__Exercise objective__. Give again the lines of the data from its first line through the line with "Simulated; not a measurement.". Change nothing.
------ Data excerpt
"O(Si), which leaves", "length_ang": 1.743, "bond_order": 0.77, "charge": -0.97, "hydrogen_bonds_accepted": 0}, {"atoms": "Ge2–O1", "group": "OH", "length_ang": 1.756, "bond_order": 0.81, "charge": -0.85, "hydrogen_bonds_accepted": 0, "angle_from_the_leaving_atom": 109}, {"atoms": "Ge2–O3", "group": "OH", "length_ang": 1.758, "bond_order": 0.81, "charge": -0.85, "hydrogen_bonds_accepted": 0, "angle_from_the_leaving_atom": 114}, {"atoms": "Ge2–F4", "group": "F", "length_ang": 1.76, "bond_order": 0.62, "charge": -0.57, "hydrogen_bonds_accepted": 0, "angle_from_the_leaving_atom": 105}], "highest_filled_eV": -11.279, "lowest_empty_eV": 0.424, "imaginary_modes_counted_as_real_per_cm": ["40i", "33i"]}, "etchant_with_its_waters": {"molecules": "4 H₂O", "highest_filled_eV": -11.552}}, "mechanism": "associative: the centre takes a new group, and the bond breaks afterwards", "lowest_path_found": [{"point": "the reactants' complex", "molecules": "GeSiH₅O₃F + 4 H₂O", "free_energy_at_25_C_kJ_per_mol": {"ωB97M-V": 11.9, "PBE0-D3(BJ)": 6.3, "r²SCAN-D4": 4.4, "LC-ωPBE-D3(BJ)": 11.6, "ωB97M-V in C-PCM": 12.4}, "energy_without_thermal_terms_by_ωB97M-V_kJ_per_mol": -42.9, "centre": "Ge2", "centre's_charge": 1.85, "centre's_neighbours": [{"atoms": "Ge2–O5", "group": "O(Si), which leaves", "length_ang": 1.75, "bond_order": 0.76, "charge": -0.97, "hydrogen_bonds_accepted": 0}, {"atoms": "Ge2–O1", "group": "OH", "length_ang": 1.75, "bond_order": 0.84, "charge": -0.88, "hydrogen_bonds_accepted": 0, "angle_from_the_leaving_atom": 112}, {"atoms": "Ge2–O3", "group": "OH", "length_ang": 1.759, "bond_order": 0.8, "charge": -0.85, 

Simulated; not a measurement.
{"formula": "C16H13N3O5", "space_group": "P2_1", "property": "electric field gradients and quadrupole couplings", "method": {"name": "r²SCAN+rVV10", "program": "dft", "known_error": "In our tests on 74 crystals, 83 quadrupole couplings of various elements lay typically 10% from the measured ones, and within 25% four times in five, though small ones can be far off."}, "notes": ["The gradients are for atoms at rest. Vzz is the tensor's principal value of largest size. A coupling is the size of eQVzz/h, for the isotope's tabulated quadrupole moment Q (Stone, IAEA, INDC(NDS)-0833, 2021). A site's number counts its element's sites in the structure's order.", "Our tests had no ²H, and no ¹⁴N in a molecule. Where water or a CH₃, NH₃ or NH₄ group turns, a measured coupling is an average, and can be far smaller.", "The remaining notes are on the crystal's structure and ground state.", "In a crystal of molecules, the gap in r²SCAN+rVV10 was typically 35 to 45% narrower than by G₀W₀ in our tests."], "caution": "Some of these results are doubtful; see the notes after them.", "structure": {"cell": {"a": 7.067, "b": 9.24, "c": 10.777, "beta": 91.15}, "sites": [["C", "2a", 0.0401, 0, 0.363], ["C", "2a", 0.0561, 0.6272, 0.6995], ["C", "2a", 0.0732, 0.6381, 0.8286], ["C", "2a", 0.1311, 0.7385, 0.628], ["C", "2a", 0.1627, 0.756, 0.8845], ["C", "2a", 0.2214, 0.8566, 0.6835], ["C", "2a", 0.2329, 0.9575, 0.3124], ["C", "2a", 0.2377, 0.8659, 0.8119], ["C", "2a", 0.2375, 0.4294, 0.191], ["C", "2a", 0.2646, 0.4109, 0.0644], ["C", "2a", 0.2872, 0.3223, 0.274], ["C", "2a", 0.34, 0.2836, 0.0247], ["C", "2a", 0.3815, 0.1631, 0.1064], ["C", "2a", 0.3904, 0.0733, 0.3222], ["C", "2a", 0.4155, 0.1272, 0.4477], ["C", "2a", 0.4269, 0.1691, 0.5533], ["H", "2a", 0.0127, 0.5539, 0.8859], ["H", "2a", 0.0509, 0.4044, 0.6474], ["H", "2a", 0.0526, 0.022, 0.4624], ["H", "2a", 0.1184, 0.7318, 0.5277], ["H", "2a", 0.1741, 0.7621, 0.9849], ["H", "2a", 0.2214, 0.9228, 0.2159], ["H", "2a", 0.2343, 0.497, -0.0005], ["H", "2a", 0.2721, 0.3362, 0.373], ["H", "2a", 0.2854, 0.8637, 0.3645], ["H", "2a", 0.2785, 0.9414, 0.6258], ["H", "2a", 0.3081, 0.9572, 0.856], ["H", "2a", 0.438, 0.203, 0.6481], ["H", "2a", 0.4779, 0.5245, 0.7096], ["O", "2a", 0.0749, 0.6405, 0.1605], ["O", "2a", 0.1553, 0.581, 0.3492], ["O", "2a", 0.283, 0.3424, 0.8208], ["O", "2a", 0.4301, 0.0417, 0.0769], ["O", "2a", 0.4931, 0.6889, 0.1375], ["N", "2a", 0.151, 0.5596, 0.2367], ["N", "2a", 0.353, 0.1959, 0.234], ["N", "2a", 0.3783, 0.2699, 0.8939]], "relaxed_in": "r²SCAN+rVV10", "starting_structure": "a measured one from the Crystallography Open Database"}, "values": {"sites": {"C1": {"Vzz_1e21_V_per_m2": -0.96, "asymmetry": 0.78}, "C2": {"Vzz_1e21_V_per_m2": 2.99, "asymmetry": 0.29}, "C3": {"Vzz_1e21_V_per_m2": 2.56, "asymmetry": 0.23}, "C4": {"Vzz_1e21_V_per_m2": 2.96, "asymmetry": 0.11}, "C5": {"Vzz_1e21_V_per_m2": 3.17, "asymmetry": 0.06}, "C6": {"Vzz_1e21_V_per_m2": 3.16, "asymmetry": 0.07}, "C7": {"Vzz_1e21_V_per_m2": 1.62, "asymmetry": 0.54}, "C8": {"Vzz_1e21_V_per_m2": 2.94, "asymmetry": 0.09}, "C9": {"Vzz_1e21_V_per_m2": 2.53, "asymmetry": 0.46}, "C10": {"Vzz_1e21_V_per_m2": 4.53, "asymmetry": 0.25}, "C11": {"Vzz_1e21_V_per_m2": 3.69, "asymmetry": 0.98}, "C12": {"Vzz_1e21_V_per_m2": 2.68, "asymmetry": 0.42}, "C13": {"Vzz_1e21_V_per_m2": -2.67, "asymmetry": 0.74}, "C14": {"Vzz_1e21_V_per_m2": 3.71, "asymmetry": 0.52}, "C15": {"Vzz_1e21_V_per_m2": -2.14, "asymmetry": 0.1}, "C16": {"Vzz_1e21_V_per_m2": -2.8, "asymmetry": 0.4}, "H1": {"Vzz_1e21_V_per_m2": 2.86, "asymmetry": 0.06, "isotope": "2H", "quadrupole_coupling_size_MHz": 0.198, "highest_NQR_line_MHz": 0.151}, "H2": {"Vzz_1e21_V_per_m2": 2.68, "asymmetry": 0.03, "isotope": "2H", "quadrupole_coupling_size_MHz": 0.185, "highest_NQR_line_MHz": 0.14}, "H3": {"Vzz_1e21_V_per_m2": 2.7, "asymmetry": 0.05, "isotope": "2H", "quadrupole_coupling_size_MHz": 0.186, "highest_NQR_line_MHz": 0.142}, "H4": {"Vzz_1e21_V_per_m2": 2.82, "asymmetry": 0.07, "isotope": "2H", "quadrupole_coupling_size_MHz": 0.195, "highest_NQR_line_MHz": 0.15}, "H5": {"Vzz_1e21_V_per_m2": 2.83, "asymmetry": 0.05, "isotope": "2H", "quadrupole_coupling_size_MHz": 0.195, "highest_NQR_line_MHz": 0.149}, "H6": {"Vzz_1e21_V_per_m2": 2.74, "asymmetry": 0.02, "isotope": "2H", "quadrupole_coupling_size_MHz": 0.189, "highest_NQR_line_MHz": 0.143}, "H7": {"Vzz_1e21_V_per_m2": 2.83, "asymmetry": 0.02, "isotope": "2H", "quadrupole_coupling_size_MHz": 0.195, "highest_NQR_line_MHz": 0.147}, "H8": {"Vzz_1e21_V_per_m2": 2.72, "asymmetry": 0.06, "isotope": "2H", "quadrupole_coupling_size_MHz": 0.188, "highest_NQR_line_MHz": 0.143}, "H9": {"Vzz_1e21_V_per_m2": 2.72, "asymmetry": 0.05, "isotope": "2H", "quadrupole_coupling_size_MHz": 0.188, "highest_NQR_line_MHz": 0.143}, "H10": {"Vzz_1e21_V_per_m2": 2.84, "asymmetry": 0.06, "isotope": "2H", "quadrupole_coupling_size_MHz": 0.196, "highest_NQR_line_MHz": 0.15}, "H11": {"Vzz_1e21_V_per_m2": 2.84, "asymmetry": 0.05, "isotope": "2H", "quadrupole_coupling_size_MHz": 0.196, "highest_NQR_line_MHz": 0.15}, "H12": {"Vzz_1e21_V_per_m2": 3.01, "asymmetry": 0.02, "isotope": "2H", "quadrupole_coupling_size_MHz": 0.208, "highest_NQR_line_MHz": 0.157}, "H13": {"Vzz_1e21_V_per_m2": 2.55, "asymmetry": 0.07, "isotope": "2H", "quadrupole_coupling_size_MHz": 0.176, "highest_NQR_line_MHz": 0.135}, "O1": {"Vzz_1e21_V_per_m2": -22.0, "asymmetry": 0.69, "isotope": "17O", "quadrupole_coupling_size_MHz": 13.6, "highest_NQR_line_MHz": 3.79}, "O2": {"Vzz_1e21_V_per_m2": -21.8, "asymmetry": 0.72, "isotope": "17O", "quadrupole_coupling_size_MHz": 13.5, "highest_NQR_line_MHz": 3.74}, "O3": {"Vzz_1e21_V_per_m2": -21.7, "asymmetry": 0.7, "isotope": "17O", "quadrupole_coupling_size_MHz": 13.4, "highest_NQR_line_MHz": 3.73}, "O4": {"Vzz_1e21_V_per_m2": -15.1, "asymmetry": 0.19, "isotope": "17O", "quadrupole_coupling_size_MHz": 9.36, "highest_NQR_line_MHz": 2.79}, "O5": {"Vzz_1e21_V_per_m2": -22.0, "asymmetry": 0.71, "isotope": "17O", "quadrupole_coupling_size_MHz": 13.6, "highest_NQR_line_MHz": 3.78}, "N1": {"Vzz_1e21_V_per_m2": -1.8, "asymmetry": 0.31, "Vzz_axis": "at 62° to its shortest bond (to O)", "isotope": "14N", "quadrupole_coupling_size_MHz": 0.891, "highest_NQR_line_MHz": 0.737}, "N2": {"Vzz_1e21_V_per_m2": -4.99, "asymmetry": 0.07, "Vzz_axis": "at 88° to its shortest bond (to C)", "isotope": "14N", "quadrupole_coupling_size_MHz": 2.47, "highest_NQR_line_MHz": 1.89}, "N3": {"Vzz_1e21_V_per_m2": -1.82, "asymmetry": 0.45, "Vzz_axis": "at 61° to its shortest bond (to O)", "isotope": "14N", "quadrupole_coupling_size_MHz": 0.898, "highest_NQR_line_MHz": 0.774}}}, "ground_state": {"method": "r²SCAN+rVV10", "program": "dft", "energy_above_hull_meV_per_atom": 459, "magnetic_order": "none"}, "notes_on_the_results": {"notes": ["By Löwdin's projections, N1's p orbital along the axis of Vzz holds 1.12 electrons, and the two across it 1.06 each on average; N2's p orbital along the axis of Vzz holds 1.44 electrons, and the two across it 1.19 each on average; N3's p orbital along the axis of Vzz holds 1.12 electrons, and the two across it 1.06 each on average. These counts move charge from anions to cations, so they compare only between sites with like neighbours, and to about 0.03 electron. In our tests such counts followed large changes of a gradient, but not always those of about 10%.", "Where the asymmetry is near 1, Vzz's sign and axis say little.", "The remaining notes are on the crystal's structure and ground state.", "Its volume ends 5% smaller than in the measured structure from which it began. The calculation leaves out thermal and zero-point expansion."]}, "run_times": {"this_property": ["r²SCAN+rVV10 single point with electric field gradients (74 atoms, 60 k-points): 56 s on 16 vCPUs (Intel Xeon).", "r²SCAN+rVV10 single point (74 atoms, 60 k-points): 1.7 min on 16 vCPUs (Intel Xeon).", "Together these used 42 vCPU-minutes."]}}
------------
__Answer space__.
"O(Si), which leaves", "length_ang": 1.743, "bond_order": 0.77, "charge": -0.97, "hydrogen_bonds_accepted": 0}, {"atoms": "Ge2–O1", "group": "OH", "length_ang": 1.756, "bond_order": 0.81, "charge": -0.85, "hydrogen_bonds_accepted": 0, "angle_from_the_leaving_atom": 109}, {"atoms": "Ge2–O3", "group": "OH", "length_ang": 1.758, "bond_order": 0.81, "charge": -0.85, "hydrogen_bonds_accepted": 0, "angle_from_the_leaving_atom": 114}, {"atoms": "Ge2–F4", "group": "F", "length_ang": 1.76, "bond_order": 0.62, "charge": -0.57, "hydrogen_bonds_accepted": 0, "angle_from_the_leaving_atom": 105}], "highest_filled_eV": -11.279, "lowest_empty_eV": 0.424, "imaginary_modes_counted_as_real_per_cm": ["40i", "33i"]}, "etchant_with_its_waters": {"molecules": "4 H₂O", "highest_filled_eV": -11.552}}, "mechanism": "associative: the centre takes a new group, and the bond breaks afterwards", "lowest_path_found": [{"point": "the reactants' complex", "molecules": "GeSiH₅O₃F + 4 H₂O", "free_energy_at_25_C_kJ_per_mol": {"ωB97M-V": 11.9, "PBE0-D3(BJ)": 6.3, "r²SCAN-D4": 4.4, "LC-ωPBE-D3(BJ)": 11.6, "ωB97M-V in C-PCM": 12.4}, "energy_without_thermal_terms_by_ωB97M-V_kJ_per_mol": -42.9, "centre": "Ge2", "centre's_charge": 1.85, "centre's_neighbours": [{"atoms": "Ge2–O5", "group": "O(Si), which leaves", "length_ang": 1.75, "bond_order": 0.76, "charge": -0.97, "hydrogen_bonds_accepted": 0}, {"atoms": "Ge2–O1", "group": "OH", "length_ang": 1.75, "bond_order": 0.84, "charge": -0.88, "hydrogen_bonds_accepted": 0, "angle_from_the_leaving_atom": 112}, {"atoms": "Ge2–O3", "group": "OH", "length_ang": 1.759, "bond_order": 0.8, "charge": -0.85, 

Simulated; not a measurement.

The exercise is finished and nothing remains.